Lessons Learned "Pandas"

• Pandas is handy in comparison with NumPy.
• Pandas can do powerful aggregations of indexed data.
• Pandas supports multi-indexed datasets.
• We recommend using Pandas with index columns. The index is kept when a subset is viewed.
• It can be complicated to understand when Pandas is returning a view on the dataset, an instance, or a copy of the data.
• Be aware that NumPy sometimes performs faster than Pandas in third-party applications (e.g., scikit-learn).

Measurement Errors

Usually, you have a hypothesis and need to prove if it is right (or not). Thus, you need to collect data. However, most measurements have errors, and some calculations with data introduce errors, like the calculation of an average, which also produces a standard deviation from that average. Initially, the errors are often so large that your hypothesis cannot be accepted or rejected. Additionally, the addition of more data will result in sharper error distributions, which will allow us to accept or reject the hypothesis with specific confidence.

• In general: Don't believe data without error bars!
• Use weighted regressions to take the error into account.
• Calculate errors when you aggregate data (i.e., standard distribution).
• Use error propagation when you derive values with formulas that have input with errors.
• By the way: All sensors have measurement errors given by the manufacturer.
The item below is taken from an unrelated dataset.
8.24, 7.1], [-4.12, 8.24, 10.03], [-6.18, 2.06, 10.06], [-6.17, 2.02, 12.87], [-8.22, 4.08, 12.9], [-4.13, 7.97, 15.76], [-6.15, 1.62, 16.66], [-14.42, 6.18, 7.24], [-0.0, 0.0, 7.1], [-0.0, 0.0, 10.03], [-14.42, 6.18, 10.06], [-14.39, 6.14, 12.95], [0.02, 4.07, 12.94], [-0.24, 0.05, 15.8], [-14.38, 6.08, 16.03], [2.06, 6.18, 7.24], [-0.0, 4.12, 7.1], [-0.0, 4.12, 10.03], [2.06, 6.18, 10.06], [2.09, 6.17, 12.92], [-0.01, 8.22, 12.89], [0.06, 4.05, 15.76], [2.15, 6.1, 15.85], [-2.06, 2.06, 7.24], [-0.0, 8.24, 7.1], [-0.0, 8.24, 10.03], [-2.06, 2.06, 10.06], [-2.08, 2.06, 12.94], [-4.15, 4.08, 12.97], [0.13, 8.07, 15.66], [-2.19, 2.21, 16.14], [-8.39, 2.6, 28.77], [0.04, 3.05, 27.95], [-10.88, 5.84, 27.87], [-8.16, 11.23, 27.81], [-15.79, 5.07, 28.0], [-14.43, 7.78, 27.95], [-13.83, 5.69, 27.54], [-12.42, 8.37, 27.66], [-11.07, 11.16, 27.69], [-12.14, 4.75, 26.62], [-10.46, 3.74, 25.72], [-14.57, 7.83, 25.66], [-15.92, 5.11, 25.67], [-12.58, 8.5, 25.51], [-11.21, 11.23, 25.51], [-7.83, 2.26, 25.32], [-13.37, 3.64, 25.31], [-11.98, 6.39, 25.3], [0.65, 2.68, 24.32], [-14.19, 5.85, 23.34], [-11.44, 11.34, 23.35], [-12.82, 8.61, 23.34], [-13.57, 3.74, 23.15], [-12.19, 6.5, 23.15], [-11.58, 4.41, 22.99], [-10.2, 7.16, 22.95], [-8.84, 9.86, 22.98], [-9.96, 3.45, 22.03], [-8.3, 2.51, 21.07], [-12.46, 6.64, 21.02], [-13.85, 3.87, 21.01], [-10.45, 7.29, 20.81], [-9.08, 9.98, 20.82], [-15.3, 6.5, 20.61], [-7.08, 10.63, 20.69], [-9.78, 5.17, 20.74], [-13.69, 5.56, 19.62], [-11.95, 4.61, 18.93], [-9.24, 10.15, 18.71], [-10.73, 7.28, 18.67], [-7.29, 10.8, 18.55], [-10.03, 5.24, 18.64], [-9.41, 3.23, 18.49], [-14.81, 4.37, 18.27], [-13.72, 7.25, 18.32], [-1.53, 3.97, 28.77], [-9.57, 8.54, 27.95], [-4.02, 7.21, 27.87], [-5.41, 4.37, 27.81], [-8.93, 6.44, 28.0], [-7.57, 9.15, 27.95], [-6.97, 7.06, 27.54], [-5.56, 9.74, 27.66], [-8.33, 4.29, 27.69], [-5.28, 6.12, 26.62], [-3.6, 5.11, 25.72], [-7.7, 9.21, 25.66], [-9.06, 6.49, 25.67], [-5.72, 9.87, 25.51], [-8.47, 4.36, 25.51], [-0.97, 3.63, 25.32], [-6.5, 5.01, 25.31], [-5.12, 7.76, 25.3], [-8.96, 8.17, 24.32], [-7.33, 7.22, 23.34], [-8.7, 4.47, 23.35], [-5.95, 9.98, 23.34], [-6.7, 5.13, 23.12], [-5.33, 7.87, 23.13], [-4.71, 5.77, 22.96], [-3.34, 8.5, 22.96], [-6.07, 3.02, 22.98], [-3.1, 4.83, 21.98], [-1.47, 3.85, 21.06], [-5.59, 8.02, 20.98], [-6.96, 5.27, 20.95], [-3.56, 8.66, 20.84], [-6.31, 3.15, 20.81], [-8.44, 7.89, 20.56], [-4.31, 3.82, 20.55], [-2.94, 6.53, 20.63], [-6.8, 6.99, 19.52], [-5.13, 6.0, 18.7], [-6.54, 3.29, 18.7], [-3.72, 8.85, 18.74], [-4.48, 3.93, 18.32], [-3.2, 6.67, 18.51], [-2.45, 4.56, 18.23], [-8.17, 6.04, 18.21], [-6.57, 8.78, 18.3], [-11.14, 9.46, 28.77], [-2.71, 9.91, 27.95], [-1.28, 0.35, 27.87], [1.45, 5.74, 27.81], [-2.06, 7.82, 28.0], [-4.82, 2.29, 27.95], [-0.1, 8.43, 27.54], [-2.81, 2.87, 27.66], [-1.46, 5.67, 27.69], [1.58, 7.49, 26.62], [-13.21, 10.6, 25.72], [-4.96, 2.34, 25.66], [-2.2, 7.86, 25.67], [-2.97, 3.01, 25.51], [-1.6, 5.74, 25.51], [-10.58, 9.12, 25.32], [0.36, 6.39, 25.31], [-2.38, 0.9, 25.3], [-2.1, 9.55, 24.32], [-0.46, 8.59, 23.34], [-1.83, 5.85, 23.35], [-3.21, 3.12, 23.34], [0.17, 6.49, 23.16], [-2.58, 1.01, 23.13], [2.16, 7.16, 22.97], [-0.57, 1.63, 22.95], [0.77, 4.38, 23.0], [-12.69, 10.33, 21.98], [-11.07, 9.36, 21.03], [-2.81, 1.12, 20.98], [-0.06, 6.67, 21.03], [-0.82, 1.78, 20.8], [0.54, 4.49, 20.89], [-1.54, 9.3, 20.65], [2.54, 5.14, 20.68], [3.89, 7.88, 20.56], [0.08, 8.31, 19.6], [1.74, 7.32, 18.63], [0.27, 4.77, 18.87], [-1.04, 1.89, 18.64], [2.27, 5.19, 18.59], [3.74, 8.02, 18.28], [-12.24, 9.97, 18.33], [-1.23, 7.23, 18.33], [-3.85, 1.83, 18.34]], "largest_force_eV_per_A": 0.069}, "notes_on_the_results": {"warnings": ["TbAs has few states at its Fermi level, which its faces, strain or doping can therefore move, and it's calculated without spin–orbit coupling. On this k-mesh its slab shows a gap of 0.17 eV, within which that level is unsure, and the standard errors allow half of it."]}, "run_times": ["structure search with the learned potential PET-MAD and D3 (207 atoms): 296 s on 16 vCPUs (AMD EPYC).", "r²SCAN+rVV10 relaxation of a slab in our DFT code, 5 runs (72 to 207 atoms): 80 to 2,127 s each on 16 vCPUs (Intel Xeon).", "r²SCAN+rVV10 single point of a slab in our DFT code, 5 runs (72 to 207 atoms): 89 to 694 s each on 16 vCPUs (Intel Xeon)."]}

Next Steps When Analyzing the Data

There are automated approaches to extract features from the dataset. These approaches are used to categorize often multidimensional datasets into a number of categories. These approaches are covered by libraries such as SciPy.

First, we focus on the manual feature extraction, which starts by looking at the data:

• Can you see special behavior?
• What is good data, and what data is polluted?
• Does your data behave like your model or a physical model?
• Does the data prove or disprove your thesis?

Looking at the waterfall diagram, we see all the data, and we can extract features. For example, we are interested in the signal-to-noise ratio over the measured frequencies. Just by looking at the data, we see artifacts, areas with much pollution, and areas where our transmitter seems to be the only source.

This leads to the following questions:

• What is the noise level?
• How high is the signal?
• How can artifacts be excluded?

And thus, you need to look at all measured frequencies. A time-over-frequency plot results in a graph where you can try to extract features. The difficulty here is that the data is polluted and that you cannot easily see the same features from the waterfall diagram because the line weights are too thick.

A solution can be to use a smoothing function (running averages); however, they average over the data, which is often not beneficial. A second solution is to use dots instead of lines, which might point to a different picture. However, in many cases, a histogram of the data is a powerful method to find features.

A histogram offers a time-independent look at the data, and we can use it to easily measure the noise level by fitting a function to the noise. With the noise known, the signals can easily be separated from the noise. Using a histogram and deriving parameters reduces the dimensionality and complexity of the dataset.

In our example, the classification of the noise condenses hundreds of data points into two numbers (the height and position of the fitted distribution). Thus, the next step would be to create histograms for each frequency band.